Does a higher minimum wage effect job stability?
Jim asked me to reference this article as he plans to discuss it on the big radio show this morning between 9 a.m. and noon on WTIC. The minimum wage has been a frequent topic here at RVO, and this story illustrates another – yet foreign – example.
From Crain’s Chicago Business.
Newly public Knowles Corp. faces a bumpy start
Knowles, maker of miniature speakers and receivers, was spun off this month from its conglomerate parent, Dover Corp. The Itasca-based company enjoyed a sixfold burst in revenue between 2005 and 2013, to $1.22 billion. But the company already is warning that first-quarter revenue will slide 4 to 6 percent from a year ago, with sales in its key mobile consumer electronics segment decreasing as much as 9 percent. Operating profit is projected to fall 15 to 20 percent.
As a result, the stock has moved but a little from its debut at $31.23 on March 3 to $31.02 on March 14.
“We face some headwinds early this year,” acknowledges Jeffrey Niew, 47, Knowles’ president and CEO. “But we think those headwinds will shift behind us after the third quarter.”

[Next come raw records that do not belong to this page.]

At the DFT-r2SCAN level, tetragonal V2OS2 (I4/mmm) shows a net magnetic moment μ of 0.00 μB per atom.
According to DFT-r2SCAN, orthorhombic KAgBi2Se4 (Imma) has a net magnetic moment μ of 0.00 μB per atom.
At the r2SCAN+U level, triclinic Li2Ni3Al2O8 (P1) (remark: the magnetic order is undecided) shows a net magnetic moment μ of 0.13 μB per atom.
According to DFT-PBE, defect pyrochlore NaSbO3 has a net magnetic moment μ of 0.00 μB per atom.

First-principles data

monoclinic NbO2(OCN) (P21/m, No. 11) was studied in rev-vdW-DF2, where its net moment equals 0.00 μB/atom. triclinic KVW3O12 (P1, No. 1) was studied in DFT-r2SCAN, where its energy of formation equals -2.37 eV/atom. Within PBEsol, for the best-conducting or the mean polarisation, orthorhombic Ba2BiSb2 (Immm, No. 71) (wavelength: 1550, thickness: 10) (remark: above a zero of ε1 at 0.99 eV that is too damped to count) is found to have an energy of the lowest plasmon for the best-conducting or the mean polarisation of 10.11 eV. GeTe2 (I-42d) was studied in r2SCAN+rVV10 with independent particles and r2SCAN+rVV10's gap, where its electronic permittivity by independent particles equals 12.03 and its spread of the onset of absorption between polarisations equals 0.01 eV. Within PBEsol with the coupling to phonons, ThCo2B2C (I4/mmm) is found to have a Sommerfeld coefficient γ of 4.15 mJ/(mol K²). Mg3Ti5C2O4 (P3m1) was studied in DFT-r2SCAN, where its density equals 4.36 g/cm³, its cohesive energy equals 5.93 eV/atom and its states at Fermi level equals 0.18 per eV per atom. rhombohedral ErSI (R-3m, No. 166) was studied in r2SCAN+rVV10, where its density equals 5.96 g/cm³ and its energy above competing phases equals 28 meV/atom. Measurements on ErSI (hexagonal) find a density of 5.39 g/cm³ (X-ray density). Within PBEsol with the coupling to phonons, B2 ZrRu (Pm-3m, No. 221) is found to have a Sommerfeld coefficient γ of 1.50 mJ/(mol K²). Within r2SCAN+rVV10, monoclinic K3PdF5 (C2/m, No. 12) is found to have a calculated band gap of 1.86 eV. triclinic Rb2SiTe3 (P-1, No. 2) was studied in r2SCAN+rVV10, where its net moment equals 0.00 μB/atom. CaMgPb4H2 (P4mm) was studied in DFT-r2SCAN, where its net moment equals 0.00 μB/atom. Within DFT-r2SCAN, tetragonal SrMg5Sn3 (P4/mmm, No. 123) is found to have a volume of 25.8 Å³/atom.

Simulation summary

[TASK] CSi4 (I-4m2): D(E) averaged from about 0.2 eV below to about 0.2 eV above EF = 0.051 states/eV per atom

Calculated properties

Compound; Symmetry; System; Theory; net magnetization [Bohr magnetons per atom]
MnPd2Pb; Fm-3m; lattice fixed to that of MnPd2Sn; optB86b-vdW; 1.0
HfW2TiO8; Imm2; lattice fixed to that of HfZr2TiO8; TASK; 0.2
Ca2NiN2; I4/mmm; -; HSE; 0.0
CuF2; Cmce; -; HSE06+D3(BJ); 0.3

Mg3CdN (Pm-3m) | SevenNet-0 (machine-learned potential) | B0 64 GPa
ZrWC₂ (P-6m2), (0001) in-plane biaxial strain of -1% | PET-OMat-S (machine-learned potential) | elastic strain energy 3.854 meV per atom | ⟨σ∥⟩ (tension positive) -5.176 GPa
Simulation summary

tetragonal Ga₂GeSe (space group I4̄2d), start: r²SCAN; GW (G₀W₀@r²SCAN); calculated band gap 1.24 eV
Sr3Ga2O6 (space group I4/mmm); r²SCAN+rVV10; calculated band gap 1.78 eV
triclinic Rb₃GeO₃NH₂ (space group P1̄); HSE06; calculated band gap 4.72 eV
cubic Zn₃N₂; HSE06; calculated band gap 0.92 eV [experimental value: Zn3N2 (cubic anti-bixbyite, Ia-3): optical gap = 1.35 eV (film, optical transmittance and reflectance)]
monoclinic TiK₁₆Si₇Se₈S₁₆ (space group Cm); HSE06; calculated band gap 2.96 eV
rhombohedral TiSrO₃ (space group R3c); HSE06; calculated band gap 3.66 eV [experimental value: TiSrO3 (Pm-3m): band gap = 3.2 eV (298 K)]
rhombohedral Ir₃Sr₂O₈ (space group R3̄m); HSE06; calculated band gap 1.24 eV
monoclinic Zr₄C₃O (space group C2/m); r2SCAN; calculated band gap 0.00 eV
BaYCuSe3 (space group Cmcm); HSE06; calculated band gap 1.78 eV
hexagonal Zn₃LuN₃ (space group P6₃/mmc); DD-RSH-CAM with spin-orbit coupling; calculated band gap 1.89 eV
rhombohedral Ag₃NSeO₃ (space group R3c); HSE06; calculated band gap 2.04 eV
triclinic Al₈CoBe₈Si₇N₂₄ (space group P1); PBE0; calculated band gap 3.04 eV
Simulation summary

crystal & space group & method & calculated minimum direct band gap [eV] \\
\hline
ClF & Cm & DFT-HSE06 & 3.66 \\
amorphous InGaZnO4 with a low mass density of 5.53 g cm⁻³, In atom (bonded to 6 O at 2.08 to 2.49 Å), quenched sample no. 1, free of defects; r2SCAN with semicore states (remark: such values missed their lab check, which had only other elements; a learned potential made the glass; the sign means little, as η is near 1); quadrupole coupling C_Q of ¹¹⁵In: -151 MHz
beta-Ga2O3 (C2/m), As on O's site, in its lowest form at each charge; DD-r2SCAN (remark: not checked against measurements); lowest principal value of the elastic dipole (positive if it expands the crystal) (charge +1, Fermi level at the valence band top): 11.2 eV; middle principal value of the elastic dipole (positive if it expands the crystal) (charge +1, Fermi level at the valence band top): 24.3 eV; highest principal value of the elastic dipole (positive if it expands the crystal) (charge +1, Fermi level at the valence band top): 26.6 eV
non-crystalline In-Ga oxide of metal composition In:Ga = 3:1, In atom (with a share of the trapped electrons; neighbours O at 2.06, 2.16, 2.27 and 2.47 Å; nearest metal In at 2.80 Å; 3.88 Å from the defect) at interstitial H (charge -1; as a hydroxyl; nearest metals In at 2.7 Å, In at 2.7 Å, In at 2.7 Å, In at 2.8 Å and In at 2.9 Å); HSE06 on r2SCAN geometries (remark: such values missed their lab check, which had only other elements; a learned potential made the glass; it may ionize in a larger cell; metals trap two of the electrons, and in HSE06 such forms are almost never as stable as charge +1); quadrupole coupling C_Q of ¹¹⁵In: -389 MHz; field-gradient asymmetry η: 0.80
amorphous In-Zn oxide (In:Zn = 1:2), O atom (bonded to 2 In and 2 Zn; 3.27 Å from the defect) at interstitial H (charge +1; as a hydroxyl; nearest metals Zn at 2.3 Å, In at 2.6 Å, In at 2.8 Å, In at 2.9 Å and Zn at 3.2 Å); HSE06 on r2SCAN geometries (remark: such values missed their lab check; a learned potential made the glass); quadrupole coupling C_Q of ¹⁷O: -1.50 MHz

First-principles data

In experiments on undoped Lu2Si2O7 (C2/m), the optical gap is 7.15 eV (10 K, exciton peak in synchrotron VUV luminescence excitation). Within hybrid DFT (HSE06), a neutral He interstitial in Lu2Si2O7 (P21/c) (44-atom cell) is found to have a calculated max. energy gap near EF of 6.792 eV and a calculated occupied-unoccupied gap of 6.792 eV.

Within optPBE-vdW, a (0 1 0)-oriented Pd3Ti2 surface (Cmcm, no. 63) (9.4 Å thick film) (remark: doubtful: it includes the strain energy of another functional's geometry) is found to have a surface energy γ of 1.68 J m⁻².

Within hybrid DFT (HSE06), the neutral V(Ti) defect (11-fold site) in PtTi6Te2 (P-62m, no. 189) (27 atoms per supercell) is found to have a DOS near EF (about ±0.4 eV) of 0.546 states/eV per atom.

Within DFT (LDA), the Sn(Ta) defect (site 2 of 2) in NbTa2HfC4 (Pmm2, no. 25) (1/8 substitution) is found to have a DOS near EF (about ±0.4 eV) of 0.298 states/eV per atom.

The N(O) defect in HgRb2O2 (I4/mmm, no. 139) (1/18 substitution) was studied in DFT-PBEsol, where its calculated max. energy gap near EF equals 1.516 eV and its calculated occupied-unoccupied gap equals 0.000 eV.

Within hybrid DFT (HSE06), AgNCO (P21/m, no. 11) is found to have a calculated max. energy gap near EF of 4.473 eV and a calculated occupied-unoccupied gap of 4.473 eV.

a (1 1 0)-oriented ordered NaCl0.8Br0.2 surface (C2/m, no. 12) (7.6 Å thick film) was studied in hybrid DFT (HSE06), where its conduction band minimum below the vacuum level equals 1.79 eV.

Sn3HgSbAs (P21/m, no. 11) was studied in DFT (r2SCAN), where its minimum distance between any two atoms equals 2.830 Å.

Within DFT (r2SCAN), Al3CuCo3Ru (P4mm, no. 99) is found to have a DOS near EF (about ±0.4 eV) of 0.560 states/eV per atom, a near-EF spin polarization of -38.70 % and a largest single-site spin moment (m_max) of 2.002 Bohr magnetons.

Within HSEsol, a (1 0 0)-oriented barium zinc oxysulfide surface (Pca21, no. 29) (12.5 Å thick film) is found to have an IP of 4.94 eV.

Within r2SCAN+rVV10, Cu3CaSiGe3O12 (R-3, no. 148) is found to have a magnetization M of 0.15 μB per atom.

The (110) surface of CuGa2AsSe2 (Cmc21) (11.9 Å film) was studied in hybrid DFT (HSE06), where its avg. NN distance rNN equals 2.391 Å, its z_max − z_min of the slab's atomic positions equals 10.36 Å and its minimum distance between any two atoms equals 2.350 Å.

Within DFT-PBEsol, the neutral V(Sb) defect (site 1 of 5) in Bi5Sb7 (Cm, no. 8) (36 atoms per supercell) is found to have a mean outward displacement of first-shell atoms from the defect site of -0.259 Å and a largest displacement magnitude among host-lattice atoms of 1.405 Å.

Within r2SCAN+D3(BJ)-ATM, the neutral V(Zr) defect in ZrY2N3 (I4/mmm, no. 139) (pure-element reservoirs, 30-atom supercell) is found to have a formation energy E_f of 3.86 eV.

Within DFT-PBEsol, the neutral O(i) defect in Al3CuNi2 (P21/m, no. 11) (pure-element reservoirs, 24-atom supercell) is found to have a formation energy E_f of -0.92 eV.

Within GAM, RbNaMgCdBi2 (Pmm2) is found to have a volume of 37.6 A^3/atom.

So what’s a company to do?
The company is moving its hearing-aid production from China to the Philippines this year after its 1,000-member Chinese workforce won minimum wages of $3.50 an hour, up from 60 cents an hour when Knowles arrived in 1996. “Our labor costs will be halved in the Philippines,” estimates Mr. Niew, who is closing plants on other fronts to consolidate production in fewer places.
I’ve said this a few dozen times now. When costs increase for any business – including government mandates – the owners/managers must make decisions. Connecticut Gov. D.P. Malloy (D) and Lt. Gov. Wyman (D) can tell us all day long the government mandate “will not put any kind of burden on our employers,” but that does not make it the truth. It’s a lie.